Exercise directions =>
According to the thread on Condor preemption policy, which version of condor is Ilya's pool using?

Extracted text =>
------------------------------

[Date Prev][Date Next][Thread Prev][Thread Next][Date Index][Thread Index]

Re: [Condor-users] question about preemption policy



On 6/6/06, Ilya Narsky <narsky@xxxxxxxxxxxxxxx> wrote:

In our condor pool, we would like the negotiator to preempt user A's jobs
in favor of users with lower priority factors only if user A takes more
than 25% of the cpu's and leave user A's jobs running otherwise. Can this
be accomplished? What are the condor variables that can be used to specify
PREEMPTION_REQUIREMENTS? We are using condor 6.7.18.  Thanks, Ilya

A vm (in the current condor sense of the word) can only service one job at once.
If you want (as I understand it) to have a job remain running if it is
a low CPU intensive task and allow another one to run at the same time
then you must have two VM's (or if you have a 2 way SMP machine 4 VM's
etc.) where one VM is for low CPU jobs only and the other is for high
CPU load ones*

The trick is in ensuring that the relevant jobs go to the proper
places. If your jobs are very well segmented (one set will always be
low CPU utilization) the others always high then you can achieve this
if your users mark and direct their jobs appropriately, if not you
have no way to control it.

On a side note, and not wanting to be teaching the sucking of eggs,
this setup is often not the best for throughput. Since most tasks tend
to be either CPU, memory, disk or network bound then even though the
job seems to 'only' be taking 25% CPU time the other factor may well
slow down the other more CPU intensive job more than you expect. Of
course in a non checkpointing environment where you need less latency
on those high CPU jobs it may be that the reduction in preemption
costs outweighs the reduction in theoretical ideal throughput.

As far as condor goes if you wish to use preemption to reduce latency
on certain jobs the best** way to reduce this cost is to get some form
of checkpointing (even if done by hand via the signal mechanisms in
the vanilla universe). Obviously this will sometimes just not be
possible.

Matt

* Note that in an ideal world the second vm would be for _either_ job
type but there are some nasty subtle behaviours that would make trying
to achieve this tricky

** By this I mean probably the best in real world benefit but, in some
ways more importantly, the best way to leverage condor to avoid
fighting with rather than working with it

------------------------------

Information supplied =>
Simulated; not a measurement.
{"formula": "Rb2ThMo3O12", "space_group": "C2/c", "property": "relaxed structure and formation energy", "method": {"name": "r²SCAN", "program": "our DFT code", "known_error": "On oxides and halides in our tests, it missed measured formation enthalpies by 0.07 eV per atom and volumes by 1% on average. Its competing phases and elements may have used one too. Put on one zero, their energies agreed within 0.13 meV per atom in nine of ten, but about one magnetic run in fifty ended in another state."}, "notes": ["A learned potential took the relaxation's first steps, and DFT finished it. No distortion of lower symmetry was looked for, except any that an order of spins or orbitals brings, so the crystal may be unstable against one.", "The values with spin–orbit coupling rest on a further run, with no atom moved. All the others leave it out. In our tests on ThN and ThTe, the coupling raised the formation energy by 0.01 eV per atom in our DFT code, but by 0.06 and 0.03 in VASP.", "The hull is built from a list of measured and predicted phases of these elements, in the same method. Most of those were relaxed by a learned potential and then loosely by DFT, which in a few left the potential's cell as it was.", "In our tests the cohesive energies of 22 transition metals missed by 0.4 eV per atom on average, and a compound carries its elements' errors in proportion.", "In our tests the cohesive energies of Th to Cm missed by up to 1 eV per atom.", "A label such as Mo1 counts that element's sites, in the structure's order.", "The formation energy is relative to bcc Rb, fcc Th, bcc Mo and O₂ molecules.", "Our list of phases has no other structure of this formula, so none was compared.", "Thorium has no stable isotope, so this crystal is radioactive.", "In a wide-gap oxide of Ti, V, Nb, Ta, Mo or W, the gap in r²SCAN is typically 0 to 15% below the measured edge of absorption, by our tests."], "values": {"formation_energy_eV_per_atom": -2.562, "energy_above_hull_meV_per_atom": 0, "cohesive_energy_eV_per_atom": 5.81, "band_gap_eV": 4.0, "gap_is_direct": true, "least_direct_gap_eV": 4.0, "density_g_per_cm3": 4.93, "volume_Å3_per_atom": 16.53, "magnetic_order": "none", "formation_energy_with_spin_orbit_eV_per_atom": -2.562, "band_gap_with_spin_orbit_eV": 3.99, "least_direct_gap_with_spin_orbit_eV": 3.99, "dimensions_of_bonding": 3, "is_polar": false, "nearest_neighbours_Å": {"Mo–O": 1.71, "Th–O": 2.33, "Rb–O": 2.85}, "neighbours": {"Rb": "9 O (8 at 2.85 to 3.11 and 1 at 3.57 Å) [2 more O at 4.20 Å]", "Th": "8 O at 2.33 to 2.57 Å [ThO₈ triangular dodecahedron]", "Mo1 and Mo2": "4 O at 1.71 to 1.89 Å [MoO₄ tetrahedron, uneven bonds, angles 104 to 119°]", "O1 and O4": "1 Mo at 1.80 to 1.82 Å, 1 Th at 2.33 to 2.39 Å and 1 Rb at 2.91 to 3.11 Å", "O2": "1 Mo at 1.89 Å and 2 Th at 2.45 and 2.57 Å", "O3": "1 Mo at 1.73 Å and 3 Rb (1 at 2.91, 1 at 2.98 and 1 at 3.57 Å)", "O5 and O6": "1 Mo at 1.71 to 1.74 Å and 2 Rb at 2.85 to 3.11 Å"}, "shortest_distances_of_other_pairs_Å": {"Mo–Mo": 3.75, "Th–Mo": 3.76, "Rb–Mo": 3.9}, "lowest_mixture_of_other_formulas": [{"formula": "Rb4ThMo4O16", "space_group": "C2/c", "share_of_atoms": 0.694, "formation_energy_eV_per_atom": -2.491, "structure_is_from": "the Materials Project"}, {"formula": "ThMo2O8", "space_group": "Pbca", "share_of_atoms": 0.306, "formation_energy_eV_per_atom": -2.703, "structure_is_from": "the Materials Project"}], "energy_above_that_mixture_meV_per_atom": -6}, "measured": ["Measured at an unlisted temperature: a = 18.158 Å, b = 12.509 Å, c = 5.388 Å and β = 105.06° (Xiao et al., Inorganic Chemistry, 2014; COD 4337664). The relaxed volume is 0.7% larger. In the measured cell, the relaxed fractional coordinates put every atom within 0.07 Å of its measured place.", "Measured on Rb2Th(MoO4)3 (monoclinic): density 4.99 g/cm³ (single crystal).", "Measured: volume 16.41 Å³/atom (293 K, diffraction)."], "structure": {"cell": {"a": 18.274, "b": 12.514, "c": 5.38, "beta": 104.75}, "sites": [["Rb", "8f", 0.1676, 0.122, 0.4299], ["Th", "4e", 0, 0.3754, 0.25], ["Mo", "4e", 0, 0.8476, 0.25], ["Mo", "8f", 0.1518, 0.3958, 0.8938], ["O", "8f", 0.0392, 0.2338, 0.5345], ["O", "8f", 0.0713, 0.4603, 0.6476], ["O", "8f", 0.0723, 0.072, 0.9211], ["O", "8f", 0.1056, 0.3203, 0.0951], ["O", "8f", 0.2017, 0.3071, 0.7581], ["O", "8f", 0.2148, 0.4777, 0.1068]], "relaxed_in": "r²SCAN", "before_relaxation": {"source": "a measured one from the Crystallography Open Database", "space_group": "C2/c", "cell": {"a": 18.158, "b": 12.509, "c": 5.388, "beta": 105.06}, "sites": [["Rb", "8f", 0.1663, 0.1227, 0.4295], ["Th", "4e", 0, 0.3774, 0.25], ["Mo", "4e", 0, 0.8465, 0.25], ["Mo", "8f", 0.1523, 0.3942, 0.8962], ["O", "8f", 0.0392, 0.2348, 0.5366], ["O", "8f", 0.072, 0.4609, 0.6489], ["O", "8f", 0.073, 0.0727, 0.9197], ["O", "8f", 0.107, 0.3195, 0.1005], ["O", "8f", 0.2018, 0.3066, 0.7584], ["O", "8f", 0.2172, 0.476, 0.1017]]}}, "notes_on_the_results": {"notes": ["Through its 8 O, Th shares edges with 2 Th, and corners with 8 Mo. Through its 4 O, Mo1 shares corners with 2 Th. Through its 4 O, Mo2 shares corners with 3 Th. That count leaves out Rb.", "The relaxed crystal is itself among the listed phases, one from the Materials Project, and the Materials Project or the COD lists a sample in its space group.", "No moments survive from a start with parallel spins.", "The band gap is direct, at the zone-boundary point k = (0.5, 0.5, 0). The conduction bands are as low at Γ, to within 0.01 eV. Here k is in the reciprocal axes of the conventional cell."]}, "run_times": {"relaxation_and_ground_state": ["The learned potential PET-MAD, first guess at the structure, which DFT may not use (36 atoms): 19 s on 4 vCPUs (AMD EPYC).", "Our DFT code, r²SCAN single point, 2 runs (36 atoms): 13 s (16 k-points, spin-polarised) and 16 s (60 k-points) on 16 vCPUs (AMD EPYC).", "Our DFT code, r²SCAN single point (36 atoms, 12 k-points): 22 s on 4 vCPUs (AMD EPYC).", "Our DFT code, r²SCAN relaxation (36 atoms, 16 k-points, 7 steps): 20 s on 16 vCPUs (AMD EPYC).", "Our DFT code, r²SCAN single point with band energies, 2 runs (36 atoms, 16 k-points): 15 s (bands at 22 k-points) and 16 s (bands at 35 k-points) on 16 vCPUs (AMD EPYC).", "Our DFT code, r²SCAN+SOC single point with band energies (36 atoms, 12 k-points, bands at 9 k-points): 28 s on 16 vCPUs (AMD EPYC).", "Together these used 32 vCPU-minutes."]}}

------------------------------

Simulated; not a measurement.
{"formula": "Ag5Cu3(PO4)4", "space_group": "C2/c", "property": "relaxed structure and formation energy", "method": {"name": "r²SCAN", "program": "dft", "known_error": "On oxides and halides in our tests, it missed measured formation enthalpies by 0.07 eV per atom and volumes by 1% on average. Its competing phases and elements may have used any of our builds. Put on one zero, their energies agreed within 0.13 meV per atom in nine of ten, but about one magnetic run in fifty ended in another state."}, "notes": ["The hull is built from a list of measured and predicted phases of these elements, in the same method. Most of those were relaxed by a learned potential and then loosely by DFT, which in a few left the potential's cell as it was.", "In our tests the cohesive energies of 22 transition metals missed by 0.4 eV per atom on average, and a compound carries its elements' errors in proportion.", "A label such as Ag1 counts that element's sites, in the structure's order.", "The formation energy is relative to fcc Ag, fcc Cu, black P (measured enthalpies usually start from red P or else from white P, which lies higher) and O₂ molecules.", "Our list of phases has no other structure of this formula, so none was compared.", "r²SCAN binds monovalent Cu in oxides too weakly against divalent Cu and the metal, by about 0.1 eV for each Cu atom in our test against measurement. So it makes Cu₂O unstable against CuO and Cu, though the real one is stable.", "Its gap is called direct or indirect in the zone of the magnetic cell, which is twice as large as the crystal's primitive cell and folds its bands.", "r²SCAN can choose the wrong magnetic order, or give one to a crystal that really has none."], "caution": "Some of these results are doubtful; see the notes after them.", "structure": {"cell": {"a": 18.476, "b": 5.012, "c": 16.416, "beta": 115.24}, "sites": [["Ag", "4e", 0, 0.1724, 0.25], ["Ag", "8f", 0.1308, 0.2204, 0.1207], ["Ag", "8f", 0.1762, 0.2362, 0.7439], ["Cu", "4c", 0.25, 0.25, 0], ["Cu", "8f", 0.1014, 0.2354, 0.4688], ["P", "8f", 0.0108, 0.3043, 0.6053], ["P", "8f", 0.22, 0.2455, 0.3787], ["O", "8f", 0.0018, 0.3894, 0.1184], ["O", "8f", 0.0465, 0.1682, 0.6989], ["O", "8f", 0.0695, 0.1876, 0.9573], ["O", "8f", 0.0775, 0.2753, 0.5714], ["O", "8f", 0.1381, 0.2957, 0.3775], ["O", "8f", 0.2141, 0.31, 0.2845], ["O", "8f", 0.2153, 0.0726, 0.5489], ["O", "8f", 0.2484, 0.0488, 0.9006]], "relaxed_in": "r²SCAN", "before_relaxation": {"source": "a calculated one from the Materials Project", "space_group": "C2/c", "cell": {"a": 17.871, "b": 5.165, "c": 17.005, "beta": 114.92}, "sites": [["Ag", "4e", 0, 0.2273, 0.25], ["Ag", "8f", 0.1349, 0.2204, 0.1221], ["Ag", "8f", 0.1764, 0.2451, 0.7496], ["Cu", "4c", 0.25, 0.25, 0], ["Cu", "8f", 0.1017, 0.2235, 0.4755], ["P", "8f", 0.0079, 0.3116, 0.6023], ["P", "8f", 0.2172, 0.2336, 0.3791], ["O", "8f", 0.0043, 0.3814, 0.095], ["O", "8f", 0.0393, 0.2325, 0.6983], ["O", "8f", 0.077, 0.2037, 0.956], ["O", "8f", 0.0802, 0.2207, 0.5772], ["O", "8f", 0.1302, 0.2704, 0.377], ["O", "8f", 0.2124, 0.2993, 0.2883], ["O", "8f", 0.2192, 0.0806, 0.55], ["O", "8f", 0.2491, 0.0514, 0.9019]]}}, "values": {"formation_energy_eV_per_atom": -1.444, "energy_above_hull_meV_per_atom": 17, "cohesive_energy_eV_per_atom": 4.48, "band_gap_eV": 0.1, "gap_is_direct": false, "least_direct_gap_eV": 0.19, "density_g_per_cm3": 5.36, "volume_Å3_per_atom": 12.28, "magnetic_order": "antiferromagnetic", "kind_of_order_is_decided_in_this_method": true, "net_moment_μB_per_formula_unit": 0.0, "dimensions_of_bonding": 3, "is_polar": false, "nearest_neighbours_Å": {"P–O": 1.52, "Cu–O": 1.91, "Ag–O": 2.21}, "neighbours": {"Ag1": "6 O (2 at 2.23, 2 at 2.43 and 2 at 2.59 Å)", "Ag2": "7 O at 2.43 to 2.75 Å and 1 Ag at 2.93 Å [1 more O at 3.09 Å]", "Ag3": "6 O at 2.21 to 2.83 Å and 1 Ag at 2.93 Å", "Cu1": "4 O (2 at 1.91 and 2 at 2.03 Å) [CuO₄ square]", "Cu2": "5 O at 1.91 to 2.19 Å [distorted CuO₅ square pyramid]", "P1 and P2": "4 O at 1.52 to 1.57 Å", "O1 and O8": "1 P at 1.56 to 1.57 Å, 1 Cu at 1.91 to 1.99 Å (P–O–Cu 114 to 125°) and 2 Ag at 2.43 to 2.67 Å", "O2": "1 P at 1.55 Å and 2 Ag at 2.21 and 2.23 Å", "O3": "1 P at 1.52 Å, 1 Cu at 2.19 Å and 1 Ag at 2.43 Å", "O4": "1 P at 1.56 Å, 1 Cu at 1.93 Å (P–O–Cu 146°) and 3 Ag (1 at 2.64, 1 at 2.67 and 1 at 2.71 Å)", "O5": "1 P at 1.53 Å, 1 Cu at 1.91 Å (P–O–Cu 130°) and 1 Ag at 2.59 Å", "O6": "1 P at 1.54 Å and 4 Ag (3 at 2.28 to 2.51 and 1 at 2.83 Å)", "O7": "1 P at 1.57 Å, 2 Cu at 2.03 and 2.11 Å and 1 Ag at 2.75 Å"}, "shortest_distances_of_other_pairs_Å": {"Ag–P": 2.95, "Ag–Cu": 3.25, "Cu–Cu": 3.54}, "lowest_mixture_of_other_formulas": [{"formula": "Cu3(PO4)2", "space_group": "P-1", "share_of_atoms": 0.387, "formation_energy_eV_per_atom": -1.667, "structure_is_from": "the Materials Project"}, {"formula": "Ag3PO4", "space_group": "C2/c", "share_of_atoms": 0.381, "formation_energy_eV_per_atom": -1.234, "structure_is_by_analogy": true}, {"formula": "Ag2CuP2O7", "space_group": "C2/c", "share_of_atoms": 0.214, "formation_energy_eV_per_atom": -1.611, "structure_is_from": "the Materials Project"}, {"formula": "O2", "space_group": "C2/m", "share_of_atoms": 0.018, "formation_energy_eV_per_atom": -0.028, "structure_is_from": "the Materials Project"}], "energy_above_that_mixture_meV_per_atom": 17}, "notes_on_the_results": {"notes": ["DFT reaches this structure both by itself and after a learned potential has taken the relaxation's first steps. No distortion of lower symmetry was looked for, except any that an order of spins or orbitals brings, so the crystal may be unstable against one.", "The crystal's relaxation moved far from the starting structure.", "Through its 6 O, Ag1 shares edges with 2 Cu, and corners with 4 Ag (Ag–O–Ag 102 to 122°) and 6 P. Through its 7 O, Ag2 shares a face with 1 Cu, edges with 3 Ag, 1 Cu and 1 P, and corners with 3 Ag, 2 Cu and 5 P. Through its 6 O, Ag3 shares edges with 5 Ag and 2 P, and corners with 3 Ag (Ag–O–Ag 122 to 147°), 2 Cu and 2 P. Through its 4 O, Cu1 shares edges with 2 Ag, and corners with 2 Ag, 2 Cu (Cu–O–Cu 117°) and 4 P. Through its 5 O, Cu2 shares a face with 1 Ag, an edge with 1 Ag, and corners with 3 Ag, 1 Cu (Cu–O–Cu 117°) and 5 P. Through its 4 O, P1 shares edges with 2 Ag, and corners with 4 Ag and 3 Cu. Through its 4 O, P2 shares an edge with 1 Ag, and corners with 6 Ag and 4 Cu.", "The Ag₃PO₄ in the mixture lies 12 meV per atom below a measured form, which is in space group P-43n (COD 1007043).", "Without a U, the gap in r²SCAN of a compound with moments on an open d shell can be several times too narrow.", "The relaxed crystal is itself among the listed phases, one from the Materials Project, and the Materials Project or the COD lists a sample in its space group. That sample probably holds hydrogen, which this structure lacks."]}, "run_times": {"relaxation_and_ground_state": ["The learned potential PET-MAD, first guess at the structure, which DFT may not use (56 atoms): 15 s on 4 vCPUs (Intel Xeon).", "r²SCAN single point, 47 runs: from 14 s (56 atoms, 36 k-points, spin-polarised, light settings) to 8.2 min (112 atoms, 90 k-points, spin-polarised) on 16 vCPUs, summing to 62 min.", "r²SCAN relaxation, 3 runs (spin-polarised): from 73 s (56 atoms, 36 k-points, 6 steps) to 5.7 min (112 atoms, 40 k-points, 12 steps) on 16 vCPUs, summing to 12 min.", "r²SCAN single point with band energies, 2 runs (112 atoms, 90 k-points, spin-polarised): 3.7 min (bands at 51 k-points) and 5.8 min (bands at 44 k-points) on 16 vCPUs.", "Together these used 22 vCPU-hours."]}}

------------------------------

Exercise result =>
Condor 6.7.18